*** Opening Selected excerpt ***

Here the interrupt has been called, PC and PSR stacked, and then (thanks to us) all of the registers are also stacked. If we add another two cycles for allowing the current instruction to finish prior to the interrupt call (this is an 'average' time-to-complete-half-an-instruction), then it can be seen that our interrupt handler can be entered with full status saved in only 21 cycles. If we were to only use A and X, we could cut out five cycles. If we were to perform a BIT test against specific devices first , we could respond to a critical interrupt in around 15 cycles. Clocking at 2MHz, that would equate to seven and a half micro seconds.

Returning from interrupt is performed using:

PLA                ; 4 cycles
TAY                ; 2 cycles
PLA                ; 4 cycles
TAX                ; 2 cycles
PLA                ; 4 cycles
RTI                ; 6 cycles

This adds up to twenty two cycles for a full interrupt return, including restoring all registers. As before, optimisations are possible so you could feasibly halve that number of cycles.

Here is an example of a much more optimised interrupt handler:

-interrupt happens-; 2 cycles allowing completion of current instruction
<vector called>    ; 8 cycles
BIT  via_status    ; 4 cycles
BMI  via_handler   ; 2 cycles
BIT  acia_status   ; 4 cycles
BMI  acia_handler  ; 2 cycles
RTI                ; 6 cycles

The standard Amélie BIOS will not do this as it provides a mechanism for adding handlers for additional interrupt-generating sources, however the code above demonstrates how to handle an interrupt when the ACIA and VIA are your only possible sources of interrupt. Nothing is stacked unnecessarily, and you can see the entire overheads of interrupt processing can be squeezed down to a mere twenty eight cycles, or 14 microseconds.
Obviously, it will require more time to actually process the interrupt. Here we are looking at latency , the time between the interrupt happening and the system being in a position to cope with it.

If we can take an example of a serial byte received, we should consider that we will need to read the byte from the ACIA, and then work out where to put it. Some sort of ring buffer. Furthermore, in Amélie's case, this may cause various events to be 'fired' - a byte has been received, a newline was received, buffer is full, and so on. In addition to this, we may need to write back to the ACIA for the purpose of engaging CTS/RTS flow control.

*** Closing Selected excerpt ***

◆ Work item:
Using the excerpt on interrupt handling, answer these questions briefly.
1. How many cycles does a full interrupt return take when all registers are restored?
2. Which two sources of interrupt does the much more optimised handler cover?
3. For what purpose may it be necessary to write back to the ACIA?

*** Opening Data section ***

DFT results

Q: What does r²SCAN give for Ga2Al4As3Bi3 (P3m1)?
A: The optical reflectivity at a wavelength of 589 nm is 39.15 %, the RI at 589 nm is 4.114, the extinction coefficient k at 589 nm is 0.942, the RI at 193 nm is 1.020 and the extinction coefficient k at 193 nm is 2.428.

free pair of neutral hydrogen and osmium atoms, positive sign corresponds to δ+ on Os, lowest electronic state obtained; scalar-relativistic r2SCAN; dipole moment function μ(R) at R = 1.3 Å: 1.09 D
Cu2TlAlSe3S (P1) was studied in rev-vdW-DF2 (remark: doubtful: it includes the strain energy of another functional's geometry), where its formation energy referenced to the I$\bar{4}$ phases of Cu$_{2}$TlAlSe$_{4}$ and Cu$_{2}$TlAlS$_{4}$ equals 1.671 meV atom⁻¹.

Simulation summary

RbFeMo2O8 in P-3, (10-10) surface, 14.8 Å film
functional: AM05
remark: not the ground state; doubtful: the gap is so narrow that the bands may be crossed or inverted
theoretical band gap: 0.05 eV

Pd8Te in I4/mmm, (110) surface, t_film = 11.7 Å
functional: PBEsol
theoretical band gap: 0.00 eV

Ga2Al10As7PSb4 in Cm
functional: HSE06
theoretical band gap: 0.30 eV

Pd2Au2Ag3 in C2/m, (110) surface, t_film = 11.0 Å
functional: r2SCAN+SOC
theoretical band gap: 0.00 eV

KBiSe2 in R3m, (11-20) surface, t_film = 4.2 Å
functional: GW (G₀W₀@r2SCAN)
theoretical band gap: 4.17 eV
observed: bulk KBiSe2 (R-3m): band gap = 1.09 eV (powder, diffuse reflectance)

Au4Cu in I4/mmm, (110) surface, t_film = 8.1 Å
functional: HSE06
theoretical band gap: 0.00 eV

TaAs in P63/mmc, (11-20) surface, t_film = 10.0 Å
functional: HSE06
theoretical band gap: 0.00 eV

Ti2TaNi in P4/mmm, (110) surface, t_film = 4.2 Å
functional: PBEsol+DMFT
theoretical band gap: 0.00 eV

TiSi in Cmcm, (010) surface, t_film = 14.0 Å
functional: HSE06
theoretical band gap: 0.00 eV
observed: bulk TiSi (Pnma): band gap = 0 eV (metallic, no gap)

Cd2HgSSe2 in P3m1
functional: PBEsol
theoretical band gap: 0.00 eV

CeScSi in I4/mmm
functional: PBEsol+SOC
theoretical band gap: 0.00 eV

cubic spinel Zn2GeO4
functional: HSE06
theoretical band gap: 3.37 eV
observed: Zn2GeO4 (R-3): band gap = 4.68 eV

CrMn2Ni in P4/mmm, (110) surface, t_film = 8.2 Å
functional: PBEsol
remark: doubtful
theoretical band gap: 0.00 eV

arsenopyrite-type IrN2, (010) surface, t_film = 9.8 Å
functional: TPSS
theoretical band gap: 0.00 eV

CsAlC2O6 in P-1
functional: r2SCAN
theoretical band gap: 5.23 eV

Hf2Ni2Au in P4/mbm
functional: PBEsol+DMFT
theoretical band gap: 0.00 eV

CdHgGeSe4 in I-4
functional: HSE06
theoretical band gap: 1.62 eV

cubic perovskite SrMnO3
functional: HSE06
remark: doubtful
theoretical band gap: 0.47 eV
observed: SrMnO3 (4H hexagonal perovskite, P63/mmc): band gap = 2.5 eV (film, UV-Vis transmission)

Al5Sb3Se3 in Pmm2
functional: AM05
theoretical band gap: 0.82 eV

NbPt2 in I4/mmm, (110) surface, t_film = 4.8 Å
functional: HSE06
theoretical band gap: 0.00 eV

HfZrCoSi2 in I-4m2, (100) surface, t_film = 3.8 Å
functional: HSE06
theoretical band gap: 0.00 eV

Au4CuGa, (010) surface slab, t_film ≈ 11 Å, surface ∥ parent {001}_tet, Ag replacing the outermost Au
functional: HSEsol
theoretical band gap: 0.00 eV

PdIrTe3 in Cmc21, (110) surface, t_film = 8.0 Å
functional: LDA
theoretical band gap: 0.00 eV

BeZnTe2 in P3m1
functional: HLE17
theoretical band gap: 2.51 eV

*** Closing Data section ***

◆ Written reply:
1. Twenty-two cycles.
2. The ACIA and the VIA.
3. Engaging CTS/RTS flow control.